There is really nothing like a leisurely breakfast with local coffee or tea, and a good friend.

 

For many, runny soft-boiled eggs with soy and pepper are a must-have with a thick cup of “kopi” or “teh”, so they are an essential part of the cafe’s morning preparation.

 

The eggs are carefully steeped in boiling water that’s rested a few minutes. And then they are transferred to another pot to keep warm. Any eggs with cracks are removed.

 

The eggs get another minute in hot water before they are served. They turn out just right when cracked – beautifully runny but not undercooked.

 

Kaya toast is the other essential item that needs preparation. It also takes skill to slice through the thin slice of brittle toast – swift, broad, and sure-handed strokes of the bread knife with one hand, and the gentlest of pressure steadying the bread with the other hand. The cafe also offers unusual breads like orange peel ciabatta, which is the second most popular after this thin toast.

 

All the bread slices get a pre-toasting and is stored when cool in air-tight containers. This makes for faster toasting when the order is received. Big dollops of softened New Zealand butter and kaya are spread on the two halves of the bread after it is cut.

 

The kaya is made onsite in the kitchen, using more than 50 eggs in a single batch along with coconut milk, sugar and pandan leaves. Lots of elbow grease go into stirring of the coconut custard jam in the hot water bath.
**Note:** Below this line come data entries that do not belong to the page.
Monoclinic NbWMoS6 from first principles

The starting structure is that of MoS2 (R3m), with 1/3 of the Mo replaced by W and 1/3 of the Mo replaced by Nb in one ordered arrangement.

We optimised the atoms and lattice with plane-wave PBE+D3(BJ) in GPAW, keeping the symmetry.

Computing times, on virtual CPUs of a shared server
Method | k-points | One run
PBE+D3(BJ) (GPAW) | 9×9×9 | 11 min on 8 CPUs
One run is the wall time to compute the 9-atom cell from scratch, at fixed geometry with those k-points, plus any analysis of its bands, orbitals and charges, which differs between methods.

The density of states is a broadened average over interpolated bands, and can be 20% or more from the value at the Fermi level itself. The formation energy's elemental references include the S8 molecule.

The crystal is monoclinic, Cm (No. 8), with a = 11.886 Å, b = 3.211 Å, c = 9.470 Å, β = 119.4°. Its sites are S 2a (0.2273, 0, 0.188), 2a (0.9890, 0, 0.246), 2a (0.8970, 0, 0.531), 2a (0.6629, 0, 0.590), 2a (0.5621, 0, 0.861), 2a (0.3275, 0, 0.919); Nb 2a (0.6642, 0, 0.330); Mo 2a (0.9987, 0, 0.998); W 2a (0.3353, 0, 0.671).

Method | Formation energy (eV/atom) | Volume per atom (Å³) | Density of states at E_F (states/eV per atom)
PBE+D3(BJ) | −1.060 | 17.49 | 0.34

It has no band gap in PBE+D3(BJ), and the states at the Fermi level are mainly Nb d, S p and W d.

Clearly this could be called artisanal, but Good Morning Nanyang Cafe keeps it humble.

 

The kaya is a highlight here – eggy, well-textured and redolent with the fragrance of pandan and coconut. They make lots of kaya here, for the other branches too.

 

It is tough enough working full steam in the warm kitchen, and then you have plenty of washing up to do. On top of that, you have to keep serving customers and get orders right (teh si kosong peng? kopi gau siu dai takeaway?). But with Byron following his true passion, you’ll always get your fabulous coffee served with a smile.

 

Good Morning Nanyang Cafe is around the side of the Telok Ayer Hong Lim Green Community Centre at 20 Upper Pickering Street, #01-01, Singapore, Singapore 058284. Hours: (Mon – Fri) 7:30 am – 5:30 pm, (Sat) 8:30 am – 5:30 pm.